The South African Revenue Service has issued two draft tax interpretation notes for public comments regarding special tax relief for the regional headquarter companies of foreign multinationals, and on the application of foreign-currency conversion rules.
The first note “Draft IN 63 (Issue 2) on the rules for translation of amounts measured in foreign currencies other than exchange differences governed by section 24I”provides guidance on the application of the foreign currency translation rules. In determining taxable income, foreign currency amounts must be translated to an equivalent amount in rand using either a spot rate or an average exchange rate. The Act generally prescribes which rate must be used depending upon the nature of the underlying transaction and the type of taxpayer involved.

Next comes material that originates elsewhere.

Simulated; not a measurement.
{"formula": "Ta2O5", "space_group": "C2/c", "property": "a dopant's or impurity's charge states, levels and formation energy", "of": {"defect": "interstitial Na"}, "series": ["Guests between the atoms in Ta2O5 (C2/c)", "Na between the atoms in different crystals"], "results": {"r²SCAN": {"method": {"name": "r²SCAN supercell at one k-point, searched from several starting structures in PBEsol, corrected for its size, and set against HSE06's band edges, with the energies of the states that are stable or nearly so from a larger supercell of 168 atoms", "program": "VASP 6.6.1 for the supercells and the alignment of the band edges, and our DFT code for the host's permittivities, gap in HSE06 and competing phases, with our own scripts for the search, the relaxations and the size correction", "known_error": "As it's run here, against 10 measured levels of interstitials (all in Si or Ge), this method was 0.08 eV off on average, or 7% of the gap (18% at worst), where guessing mid-gap is 27% off. Any that it didn't find in the gap (2) count as at its edge. That passed our mark. The tests of the method as it's run here weren't blind: the calculation, and our rules for which values count, were refined after results on those cases had been seen, though nothing was fitted to them. Formation energies were checked only for 8 interstitial 3d metals in Si, and were 0.43 eV (16%) from measured ones on average, and mostly too low.", "formation_energies": "They are VASP's, all raised by 0.01 eV, which is our DFT code's difference from it on single points at a charge of +1, each with its own elements. That is because VASP's PAW files here are lighter."}, "values": {"host_band_gap_in_HSE06_eV": 4.74,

The second interpretation note, concerning “foreign currency translation rules,” provides guidance and clarity on the interpretation and application of section 9I, which deals with headquarter companies. The draft Note briefly discusses the provisions of the Act on special tax relief for headquarter companies, as well as the specific anti-avoidance rules that are designed to prevent misuse or abuse of those provisions.
The draft does not discuss all of the sections which are applicable to headquarter companies. For example, the Note does not discuss “gross income” as defined in section 1(1) or section 11(a) which, although not specifically referring to headquarter companies, are applicable to headquarter companies.
Comments on both notes must be submitted to SARS by May 31, 2015.